WORK INSTRUCTIONS: Tell how many lines of the data include the word "OMat". Nothing but the number belongs in the answer.
===== AVAILABLE DATA =====
DFT results

With r2SCAN+D3(BJ), we obtain for ordered SnS0.5Se1.5 [#164] (-0.5% (0001) biaxial strain) a hole effective mass m_h* harmonically averaged over directions of 0.549 m₀, an elastic strain energy of 0.578 meV/atom and a mean in-plane stress σ_∥ (positive = tensile) of -0.702 GPa. With rev-vdW-DF2, we obtain for ordered WS0.75SeTe0.25 [#8] (uniaxial [010] strain of -1.6%) a hole effective mass m_h* harmonically averaged over directions of 0.994 m₀, an elastic strain energy of 3.324 meV/atom and a σ (uniaxial, tension positive) of -3.260 GPa. With GGA-PBE, we obtain for rutile SnO2 [P42/mnm] (+1.5% biaxial strain in the (001) plane) a hole effective mass m_h* harmonically averaged over directions of 1.484 m₀ and a mean in-plane stress σ_∥ (positive = tensile) of 3.714 GPa. Calculations on ordered Mg0.25Zn0.75Se [#8] with GGA-PBE yield a hole effective mass m_h* harmonically averaged over directions of 0.322 m₀. Calculations on defect chalcopyrite zinc gallium selenide (under +0.75% shear between [110] and [001]) with GGA-PBEsol yield a hole effective mass m_h* harmonically averaged over directions of 0.264 m₀, an elastic strain energy of 0.152 meV/atom and a shear stress of 0.270 GPa. Calculations on AlGa2P2Sb [#44] (-0.75% (001) biaxial strain) with GGA-PBEsol yield a hole effective mass m_h* harmonically averaged over directions of 0.186 m₀, an elastic strain energy of 0.925 meV/atom and a mean in-plane stress σ_∥ (positive = tensile) of -0.876 GPa. Calculations on ordered SrHf0.5Zr0.5O3 [#123] with GGA-PBE (remark: doubtful) yield a hole effective mass m_h* harmonically averaged over directions of 1.244 m₀. With AM05, we obtain for ordered CdSn0.5Si0.5O3 [#146] (-3.6% biaxial (10-10) strain at constant perpendicular cell length) (remark: doubtful) a hole effective mass m_h* harmonically averaged over directions of 1.950 m₀. Calculations on ordered HfSn0.5Si0.5O4 [#35] (+1.5% (010) biaxial strain) with mBJ yield a hole effective mass m_h* harmonically averaged over directions of 2.381 m₀. Calculations on MgZnO2 [R-3m] (+2.25% biaxial strain in the (0001) plane, other dimensions held) with GGA-PBEsol yield a hole effective mass m_h* harmonically averaged over directions of 1.221 m₀. Calculations on GeN2OTi [#9] with GGA-PBE yield a hole effective mass m_h* harmonically averaged over directions of 1.987 m₀. Calculations on NaPSn [#186] (+1% (10-10) biaxial strain) with GGA-PBE (remark: doubtful) yield a hole effective mass m_h* harmonically averaged over directions of 0.458 m₀. Calculations on a 2D sheet of Sb2SeTe2 with r²SCAN yield a hole effective mass m_h* harmonically averaged over directions of 0.298 m₀. With SCAN, we obtain for ordered Hf0.75Zr0.25O2 [#1] (+1.5% biaxial (001) strain at constant perpendicular cell length) a hole effective mass m_h* harmonically averaged over directions of 1.829 m₀. With r²SCAN, we obtain for BiLiO6SnTi [#146] a hole effective mass m_h* harmonically averaged over directions of 2.324 m₀. With TPSS, we obtain for AgAu3O2 [#166] a hole effective mass m_h* harmonically averaged over directions of 0.352 m₀.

Simulation summary

PET-OMAD-S (machine-learned potential) run on HgMgSeTe [No. 6] finished: transverse speed of sound in a polycrystal = 1.410 km/s, elastic Debye temperature = 151.3 K
PET-OMAD-S (machine-learned potential) run on BC2Mo2Sc2 [No. 1] finished: transverse speed of sound in a polycrystal = 4.165 km/s, elastic Debye temperature = 583.5 K
SevenNet-0 (machine-learned potential) run on Al6CuNiTi4 [No. 164] finished: transverse speed of sound in a polycrystal = 3.516 km/s, elastic Debye temperature = 474.0 K
DFT (r2SCAN) run on Ge5Nb2SiTi [No. 5] finished: transverse speed of sound in a polycrystal = 4.041 km/s, elastic Debye temperature = 529.1 K
MACE-MPA-0 (machine-learned potential) run on Mo10Ta2TiW3 [No. 47] finished: transverse speed of sound in a polycrystal = 3.029 km/s, elastic Debye temperature = 400.5 K
DFT (r2SCAN) run on GaIn2La3Rh2 [No. 38] finished: transverse speed of sound in a polycrystal = 1.652 km/s, elastic Debye temperature = 188.9 K
DFT (r2SCAN) run on La4Pd4Sn3Zn [No. 6] finished: transverse speed of sound in a polycrystal = 1.746 km/s, elastic Debye temperature = 203.1 K
SevenNet-l3i5 (machine-learned potential) run on Co3Ir3Rh3TaV2 [No. 2] finished: transverse speed of sound in a polycrystal = 2.705 km/s, elastic Debye temperature = 378.5 K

{"formula": "ZnO", "case": "+2.4% biaxial strain in the (10-10) plane", "xc": "MACE-MPA-0 (machine-learned potential)", "V/N [Å³ per atom]": 12.7, "measured": "unstrained ZnO (P63mc): volume = 11.90 Å³/atom (293 K, diffraction)"}
{"formula": "Ag2TlGaSSe3", "sg": "P1", "xc": "DFT (r2SCAN)", "V/N [Å³ per atom]": 26.1}
{"formula": "MAX-phase V2GaC", "xc": "HISS", "V/N [Å³ per atom]": 11.4}
{"formula": "Pd2B", "sg": "Pnnm", "xc": "DFT-PBEsol", "V/N [Å³ per atom]": 12.4, "measured": "volume = 12.47 Å³/atom (diffraction)"}
{"formula": "Ta3RuVN5", "sg": "P3m1", "xc": "DFT (r2SCAN)", "V/N [Å³ per atom]": 10.3}
{"formula": "SrCa2SnO", "sg": "P4/mmm", "xc": "LC-ωPBE", "V/N [Å³ per atom]": 23.9}
{"formula": "Ba", "sg": "Cmcm", "xc": "DFT (r2SCAN)", "V/N [Å³ per atom]": 64.5, "measured": "Ba (Im-3m): volume = 62.50 Å³/atom (5 K, diffraction)"}
{"formula": "Ta2CoRu5", "sg": "I4/mmm", "case": "at 3 GPa", "xc": "hybrid DFT (HSE06)", "V/N [Å³ per atom]": 13.8}
{"formula": "Y2PdGe", "sg": "Amm2", "xc": "DFT (LDA)", "V/N [Å³ per atom]": 21.5}
{"formula": "Ra2ZrSnO6", "sg": "Fm-3m", "case": "-1% biaxial strain in the (001) plane", "xc": "DFT (r2SCAN)", "V/N [Å³ per atom]": 14.7}
{"formula": "Rb2CdF4", "sg": "I4/mmm", "case": "+1.6% biaxial strain in the (001) plane", "xc": "DFT-PBEsol", "V/N [Å³ per atom]": 19.6}
{"formula": "Sn2Ge7Si3", "sg": "P3m1", "xc": "PET-OMat-S (machine-learned potential)", "V/N [Å³ per atom]": 24.9}
{"formula": "Ta2NbW5", "sg": "Pmm2", "xc": "r²SCAN+SOC", "V/N [Å³ per atom]": 16.9}
{"formula": "Mg2SiO4", "sg": "P-3m1", "case": "+3.6% uniaxial strain along [11-20]", "xc": "vdW-DF2", "V/N [Å³ per atom]": 11.2, "measured": "unstrained Mg2SiO4 (Pnma): volume = 10.37 Å³/atom (298 K, diffraction)"}
{"formula": "Ba2Cu2SSe2", "sg": "C2/m", "xc": "vdW-DF-cx", "V/N [Å³ per atom]": 23.6}
{"formula": "Hf2SnSe4Te2", "sg": "P3m1", "xc": "r²SCAN+rVV10", "V/N [Å³ per atom]": 27.6}
{"formula": "Ir8PdPt", "sg": "P4/m", "xc": "hybrid DFT (HSE06)", "V/N [Å³ per atom]": 14.1}
{"formula": "CsYSe2", "sg": "R-3m", "xc": "PET-OMAD-S (machine-learned potential)", "V/N [Å³ per atom]": 31.1}
{"formula": "TiNbGe2Si2", "sg": "C2", "xc": "hybrid DFT (HSE06)", "V/N [Å³ per atom]": 15.0}
{"formula": "ZrAuGa", "sg": "C2/m", "xc": "SevenNet-0 (machine-learned potential)", "V/N [Å³ per atom]": 18.6}
{"formula": "RbKS", "sg": "F-43m", "xc": "DFT (LDA)", "V/N [Å³ per atom]": 33.4}
{"formula": "GaAl3Sb4", "sg": "P-43m", "xc": "PET-OMat-S (machine-learned potential)", "V/N [Å³ per atom]": 30.2}
{"formula": "IrGaS", "sg": "Pmn2_1", "xc": "GAM", "V/N [Å³ per atom]": 17.3}
{"formula": "RaAu2Br6", "sg": "Immm", "xc": "DFT-PBEsol", "V/N [Å³ per atom]": 30.9}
=====
RESPONSE: 2